In August of 2003 I asked the Productivity Commission to conduct an inquiry into affordability and availability of housing for families. It concluded that government policy should be directed towards addressing structural factors, the supply side, structural factors that impede the supply side of the housing market. It noted the scope for State and local governments to moderate price and affordability pressures by improving land release, improving planning approval process, ensuring that developer charges for infrastructure relate appropriately to the benefits provided and are not used for general revenue.
It noted that constraints on the supply of land on the urban fringe have added to price pressures and it noted that State and Territory governments directly influence land release policies. Local governments generally decide what development is permissible and where.
Coco Chanel once advised that, in fashion, less is more. But it seems to me that planning bureaucrats in our State governments have taken this to heart. It is now their land release policy. Less means more. Less land, more cost to young people that are trying to get into the housing market. You will hear it often badged as “urban consolidation” but urban consolidation really means packing more people into existing services.
The great Australian dream, which still beats in the breast of young Australian couples and families, is to own their own piece of the Australian land. It is a worthy aspiration, it is one that has made our country great in particularly post-war and it is one dream that we should nurture.
A strong economic environment where families are confident of their employment prospects is critical to the housing market.

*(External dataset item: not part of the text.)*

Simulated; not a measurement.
{"formula": "ScIrSi", "space_group": "Pnma", "property": "plasma frequency and Fermi velocity", "method": {"name": "r²SCAN", "program": "The DFT code and BoltzTraP2 26.3.1", "known_error": "In our tests on 28 metals, its plasma frequencies missed the measured ones by 13% in the median and were mostly too high, most of all in the magnets Fe and FeSn, at 1.7 and 2.6 times the measured."}, "notes": ["BoltzTraP2 interpolated the bands from 196 irreducible k-points. The sums over the Fermi surface are at 300 K, without spin–orbit coupling. The plasma frequency is Drude's, unscreened. All electrons are taken to have one mean free path λ, which isn't calculated. Correlations that make electrons heavier are left out."], "values": {"plasma_frequency_eV": 1.91, "rms_fermi_velocity_1e5_m_per_s": 2.93, "resistivity_times_mean_free_path_1e-16_ohm_m2": 41.3, "lowest_plasma_frequency_eV": 1.5, "highest_plasma_frequency_eV": 2.1, "resistivity_times_mean_free_path_along_best_axis_1e-16_ohm_m2": 35.0, "resistivity_times_mean_free_path_along_worst_axis_1e-16_ohm_m2": 63.0}, "structure": {"cell": {"a": 6.472, "b": 4.058, "c": 7.268}, "sites": [["Sc", "4c", 0.0095, 0.25, 0.1867], ["Ir", "4c", 0.1601, 0.25, 0.5602], ["Si", "4c", 0.2904, 0.25, 0.8797]], "relaxed_in": "r²SCAN", "starting_structure": "a calculated one from the Materials Project"}, "ground_state": {"method": "r²SCAN", "program": "dft", "energy_above_hull_meV_per_atom": 0, "magnetic_order": "none"}, "notes_on_the_results": {"notes": ["The plasma frequency is 2.10 eV along b, 2.08 along c and 1.50 along a, with a root mean square of 1.91.", "The resistivity times λ is 35.0 × 10⁻¹⁶ Ω m² along c, 35.4 along b and 63.0 along a, with a harmonic mean of 41.3."]}, "run_times": {"this_property": ["r²SCAN single point with band energies, 3 runs (12 atoms, 224 k-points): from 5 s (bands at 81 k-points) to 13 s (bands at 196 k-points) on 16 vCPUs, summing to 28 s.", "BoltzTraP2, band interpolation and Boltzmann transport, 2 runs (12 atoms, 5 bands): 3 s (81 irreducible k-points) and 3 s (196 irreducible k-points) on 4 vCPUs (AMD EPYC).", "Together these used 7.9 vCPU-minutes."]}}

Well who will enter a contract for 30 years if they are unsure what their employment prospects are going to be in the next year or two.
Economic stability is critical, but in addition to that, supply factors, the availability of land, the price to develop land, the cost of transferring that land, are absolutely critical to preserving that dream. There is so much room for reform here. And in accordance with the Productivity Commission’s report I ask State and local governments to go back and to look at that report, to look at the way we benchmarked taxes in this area against OECD practice and to find the incentive there to improve the situation.
This Government used that international benchmarking to make Australia’s income tax more competitive and I hope that State and Territory governments will use it to make land taxing policies internationally competitive as well.
So to the IPA and Alan Moran who are launching this document today, the Tragedy of Planning, Losing the Great Australian Dream, I want to say, we as a Federal Government are committed to keeping the great Australian dream, we will play our part, but we look for the goodwill of other governments to also play their part and to make that dream a reality for the thousands, the hundreds of thousands, perhaps the millions of Australians who want that security and deserve it, in Australia’s future. With great pleasure I launch the Tragedy of Planning, the Great Australian Dream. Thank you very much.